==== PASSAGE SHOWN
The only time a felt a bit anxious was while listening to the presenter just before I was to go on.  This was largely because I was trying to review the main points of what I wanted to say in my head but could not do it effectively while also trying to listen.  Recognizing the futility of this form of last minute preparation, I gave up on trying and focused on listening to Dennis and his honest and heart felt talk on the benefits of connecting with people outside of one’s typical social circles.  Dennis finished to resounding applause; a hard act to follow.  It was now my turn.

To quote one of the participants I “..nailed it”.  As I spoke about the privileged role I have of witnessing and empowering the human spirit, I could see… or rather I could feel that the audience was with me.  I was able to make eye contact and take in their smiles of encouragement as I scanned the room.  It was actually really great.

The comments that various audience members provided me with all the validation I needed for my new approach.  All of them expressed feeling moved.  I had succeeded.
========
» **WHAT TO DO**
Use the passage about giving a talk to answer these questions.
1. What was the subject of Dennis's talk?
2. What privileged role did the narrator speak about?
3. What did all of the audience members who commented express?
==== MATERIAL SHOWN
Calculated properties

Calculations on Cu1 Ga2 O12 Se4 (space group P2$_{1}$/c) with r2SCAN+rVV10 yield a bulk over shear modulus of 1.55, a longitudinal sound speed of 3.48 km/s, a transverse sound speed of 2.05 km/s, a mean sound speed of 2.27 km/s, a Debye temperature of 284 K and a minimum lattice thermal conductivity of 0.74 W/(m K).

With r2SCAN+U, we obtain for Bi1 Fe1 O6 Sb1 (space group P$\bar{3}$) a bulk over shear modulus of 2.10, a longitudinal sound speed of 5.99 km/s, a transverse sound speed of 3.23 km/s, a mean sound speed of 3.61 km/s, a Debye temperature of 463 K and a minimum lattice thermal conductivity of 1.3 W/(m K).

With DFT-r2SCAN, we obtain for Al1 Cu2 In1 Rh2 Ti2 (space group P$\bar{4}$m2) (remark: metallic, and in good metals electrons carry most of the heat) a bulk over shear modulus of 3.42, a longitudinal sound speed of 5.37 km/s, a transverse sound speed of 2.46 km/s, a mean sound speed of 2.78 km/s, a Debye temperature of 338 K and a minimum lattice thermal conductivity of 0.96 W/(m K).

Calculations on As1 Pt1 Te2 Y4 (space group P2/m) with r2SCAN+rVV10 (remark: metallic, and in good metals electrons carry most of the heat) yield a bulk over shear modulus of 1.98, a longitudinal sound speed of 4.17 km/s, a transverse sound speed of 2.29 km/s, a mean sound speed of 2.55 km/s, a Debye temperature of 254 K and a minimum lattice thermal conductivity of 0.54 W/(m K).

Calculations on Cl4 S1 Sm2 (space group C2/c) with DFT-r2SCAN yield a bulk over shear modulus of 2.29, a longitudinal sound speed of 4.28 km/s, a transverse sound speed of 2.25 km/s, a mean sound speed of 2.51 km/s, a Debye temperature of 258 K and a minimum lattice thermal conductivity of 0.58 W/(m K).

With DFT-r2SCAN, we obtain for SrAg4In6 (space group P-6m2) (remark: metallic, and in good metals electrons carry most of the heat) a bulk over shear modulus of 4.17, a longitudinal sound speed of 3.16 km/s, a transverse sound speed of 1.35 km/s, a mean sound speed of 1.52 km/s, a Debye temperature of 158 K and a minimum lattice thermal conductivity of 0.40 W/(m K).

With DFT-r2SCAN, we obtain for Mn4 Nb1 P2 (space group P4$_{2}$/mnm) (remark: metallic, and in good metals electrons carry most of the heat) a bulk over shear modulus of 1.67, a longitudinal sound speed of 6.21 km/s, a transverse sound speed of 3.59 km/s, a mean sound speed of 3.98 km/s, a Debye temperature of 512 K and a minimum lattice thermal conductivity of 1.4 W/(m K).

Calculations on Ag2 Cs2 Te4 Zr1 (space group C222) with r2SCAN+rVV10 yield a bulk over shear modulus of 1.77, a longitudinal sound speed of 2.68 km/s, a transverse sound speed of 1.52 km/s, a mean sound speed of 1.69 km/s, a Debye temperature of 152 K and a minimum lattice thermal conductivity of 0.29 W/(m K).

With DFT-r2SCAN, we obtain for Cr1 Ni1 P1 (space group Pnma) (remark: metallic, and in good metals electrons carry most of the heat) a bulk over shear modulus of 1.76, a longitudinal sound speed of 6.76 km/s, a transverse sound speed of 3.85 km/s, a mean sound speed of 4.28 km/s, a Debye temperature of 559 K and a minimum lattice thermal conductivity of 1.5 W/(m K).

Calculations on hexagonal gadolinium(III) hydroxide with DFT-r2SCAN yield a bulk over shear modulus of 2.51, a longitudinal sound speed of 4.68 km/s, a transverse sound speed of 2.39 km/s, a mean sound speed of 2.67 km/s, a Debye temperature of 383 K and a minimum lattice thermal conductivity of 1.2 W/(m K).

Calculations on AgTiO(AsO4) (space group C2/c) with DFT-r2SCAN yield a bulk over shear modulus of 2.48, a longitudinal sound speed of 5.67 km/s, a transverse sound speed of 2.90 km/s, a mean sound speed of 3.25 km/s, a Debye temperature of 419 K and a minimum lattice thermal conductivity of 1.2 W/(m K).

With DFT-r2SCAN, we obtain for beta-tridymite silicon dioxide (space group P6$_{3}$/mmc) a bulk over shear modulus of 2.74, a longitudinal sound speed of 10.9 km/s, a transverse sound speed of 5.41 km/s, a mean sound speed of 6.07 km/s, a Debye temperature of 704 K and a minimum lattice thermal conductivity of 1.8 W/(m K). In the lab, SiO2 (C2/c) shows a mean speed of sound of 5.042 km/s (measured elastic constants). In the lab, SiO2 (amorphous) shows a longitudinal speed of sound of 5970 m/s (293 K). In the lab, SiO2 (amorphous, fused quartz) shows a transverse speed of sound of 3.72 km/s (ultrasonic). In the lab, SiO2 (quartz) shows a Debye temperature of 567 K (298 K, from elastic constants, from room-temperature elastic data).

With DFT-r2SCAN, we obtain for Al2 N1 Pt1 Ti3 (space group Fd$\bar{3}$m) (remark: metallic, and in good metals electrons carry most of the heat) a bulk over shear modulus of 1.52, a longitudinal sound speed of 7.05 km/s, a transverse sound speed of 4.17 km/s, a mean sound speed of 4.62 km/s, a Debye temperature of 576 K and a minimum lattice thermal conductivity of 1.5 W/(m K).

Calculations on CoGe2 (space group I4/mcm) with DFT-r2SCAN (remark: metallic, and in good metals electrons carry most of the heat) yield a bulk over shear modulus of 1.79, a longitudinal sound speed of 5.51 km/s, a transverse sound speed of 3.12 km/s, a mean sound speed of 3.46 km/s, a Debye temperature of 431 K and a minimum lattice thermal conductivity of 1.1 W/(m K).

Calculations on In4 La1 Sc5 (space group P4/mmm) with DFT-r2SCAN (remark: metallic, and in good metals electrons carry most of the heat) yield a bulk over shear modulus of 2.07, a longitudinal sound speed of 4.11 km/s, a transverse sound speed of 2.23 km/s, a mean sound speed of 2.49 km/s, a Debye temperature of 257 K and a minimum lattice thermal conductivity of 0.58 W/(m K).

With r2SCAN+rVV10, we obtain for C$_{5}$H$_{9}$LuN$_{2}$O$_{8}$ (space group C222$_{1}$) a bulk over shear modulus of 3.07, a longitudinal sound speed of 5.12 km/s, a transverse sound speed of 2.44 km/s, a mean sound speed of 2.74 km/s, a Debye temperature of 380 K and a minimum lattice thermal conductivity of 1.2 W/(m K).

With DFT-r2SCAN, we obtain for Pd13 Si2 (space group P$\bar{1}$) (remark: metallic, and in good metals electrons carry most of the heat) a bulk over shear modulus of 4.45, a longitudinal sound speed of 4.41 km/s, a transverse sound speed of 1.83 km/s, a mean sound speed of 2.08 km/s, a Debye temperature of 252 K and a minimum lattice thermal conductivity of 0.75 W/(m K).

With r2SCAN+rVV10, we obtain for C14H11ClF3N (space group P-1) a bulk over shear modulus of 2.43, a longitudinal sound speed of 3.63 km/s, a transverse sound speed of 1.87 km/s, a mean sound speed of 2.10 km/s, a Debye temperature of 289 K and a minimum lattice thermal conductivity of 0.88 W/(m K).

With DFT-r2SCAN, we obtain for Cu2 La1 Mg6 (space group P4/mmm) (remark: metallic, and in good metals electrons carry most of the heat) a bulk over shear modulus of 2.72, a longitudinal sound speed of 4.57 km/s, a transverse sound speed of 2.27 km/s, a mean sound speed of 2.55 km/s, a Debye temperature of 272 K and a minimum lattice thermal conductivity of 0.65 W/(m K).

Calculations on Ir1 Rh3 Sr2 (space group R$\bar{3}$m) with DFT-r2SCAN (remark: metallic, and in good metals electrons carry most of the heat) yield a bulk over shear modulus of 2.73, a longitudinal sound speed of 4.39 km/s, a transverse sound speed of 2.18 km/s, a mean sound speed of 2.44 km/s, a Debye temperature of 273 K and a minimum lattice thermal conductivity of 0.68 W/(m K).

Calculations on Zr(AsO4)F (space group C2/m) with DFT-r2SCAN yield a bulk over shear modulus of 2.26, a longitudinal sound speed of 6.54 km/s, a transverse sound speed of 3.45 km/s, a mean sound speed of 3.86 km/s, a Debye temperature of 489 K and a minimum lattice thermal conductivity of 1.4 W/(m K).

Calculations on MgGaRhO4 (space group P4122) with DFT-r2SCAN yield a bulk over shear modulus of 2.57, a longitudinal sound speed of 7.01 km/s, a transverse sound speed of 3.55 km/s, a mean sound speed of 3.98 km/s, a Debye temperature of 536 K and a minimum lattice thermal conductivity of 1.6 W/(m K).

Calculations on Al2 Cu1 La8 (space group C2/m) with DFT-r2SCAN (remark: metallic, and in good metals electrons carry most of the heat) yield a bulk over shear modulus of 2.45, a longitudinal sound speed of 3.05 km/s, a transverse sound speed of 1.57 km/s, a mean sound speed of 1.76 km/s, a Debye temperature of 167 K and a minimum lattice thermal conductivity of 0.35 W/(m K).

With DFT-r2SCAN, we obtain for Ag1 Ca2 O6 Te1 (space group P1) a bulk over shear modulus of 2.72, a longitudinal sound speed of 5.43 km/s, a transverse sound speed of 2.70 km/s, a mean sound speed of 3.03 km/s, a Debye temperature of 381 K and a minimum lattice thermal conductivity of 1.1 W/(m K).

With r2SCAN+rVV10, we obtain for Br10 Ni1 Sc6 (space group P$\bar{1}$) a bulk over shear modulus of 1.42, a longitudinal sound speed of 3.69 km/s, a transverse sound speed of 2.22 km/s, a mean sound speed of 2.46 km/s, a Debye temperature of 247 K and a minimum lattice thermal conductivity of 0.52 W/(m K).

Calculations on YAg4Au (space group F-43m) with DFT-r2SCAN (remark: metallic, and in good metals electrons carry most of the heat) yield a bulk over shear modulus of 3.62, a longitudinal sound speed of 3.67 km/s, a transverse sound speed of 1.65 km/s, a mean sound speed of 1.86 km/s, a Debye temperature of 207 K and a minimum lattice thermal conductivity of 0.54 W/(m K).

Calculations on Hf2 In3 Sc1 (space group P4/mmm) with DFT-r2SCAN (remark: metallic, and in good metals electrons carry most of the heat) yield a bulk over shear modulus of 1.68, a longitudinal sound speed of 4.20 km/s, a transverse sound speed of 2.42 km/s, a mean sound speed of 2.69 km/s, a Debye temperature of 288 K and a minimum lattice thermal conductivity of 0.65 W/(m K).

With DFT-r2SCAN, we obtain for La3 Pd4 Sn7 (space group C2/m) (remark: metallic, and in good metals electrons carry most of the heat) a bulk over shear modulus of 2.80, a longitudinal sound speed of 3.83 km/s, a transverse sound speed of 1.88 km/s, a mean sound speed of 2.12 km/s, a Debye temperature of 219 K and a minimum lattice thermal conductivity of 0.51 W/(m K).

With DFT-r2SCAN, we obtain for Al1 Pt1 Ta1 (space group F$\bar{4}$3m) a bulk over shear modulus of 2.15, a longitudinal sound speed of 5.02 km/s, a transverse sound speed of 2.69 km/s, a mean sound speed of 3.01 km/s, a Debye temperature of 339 K and a minimum lattice thermal conductivity of 0.83 W/(m K).

With DFT-r2SCAN, we obtain for Al1 Co2 Mn1 (space group P4/mmm) (remark: metallic, and in good metals electrons carry most of the heat) a bulk over shear modulus of 1.62, a longitudinal sound speed of 7.00 km/s, a transverse sound speed of 4.07 km/s, a mean sound speed of 4.52 km/s, a Debye temperature of 599 K and a minimum lattice thermal conductivity of 1.7 W/(m K).

Calculations on Mo1 S2 Se2 W1 (space group P3m1) with r2SCAN+rVV10 yield a bulk over shear modulus of 1.41, a longitudinal sound speed of 3.87 km/s, a transverse sound speed of 2.34 km/s, a mean sound speed of 2.58 km/s, a Debye temperature of 287 K and a minimum lattice thermal conductivity of 0.66 W/(m K).

Calculations on Ag1 Ga5 Y6 (space group Cmmm) with DFT-r2SCAN (remark: metallic, and in good metals electrons carry most of the heat) yield a bulk over shear modulus of 1.94, a longitudinal sound speed of 4.49 km/s, a transverse sound speed of 2.48 km/s, a mean sound speed of 2.76 km/s, a Debye temperature of 289 K and a minimum lattice thermal conductivity of 0.65 W/(m K).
========
» **EXERCISE ANSWER**
1. The benefits of connecting with people outside of one's typical social circles.
2. The role of witnessing and empowering the human spirit.
3. Feeling moved.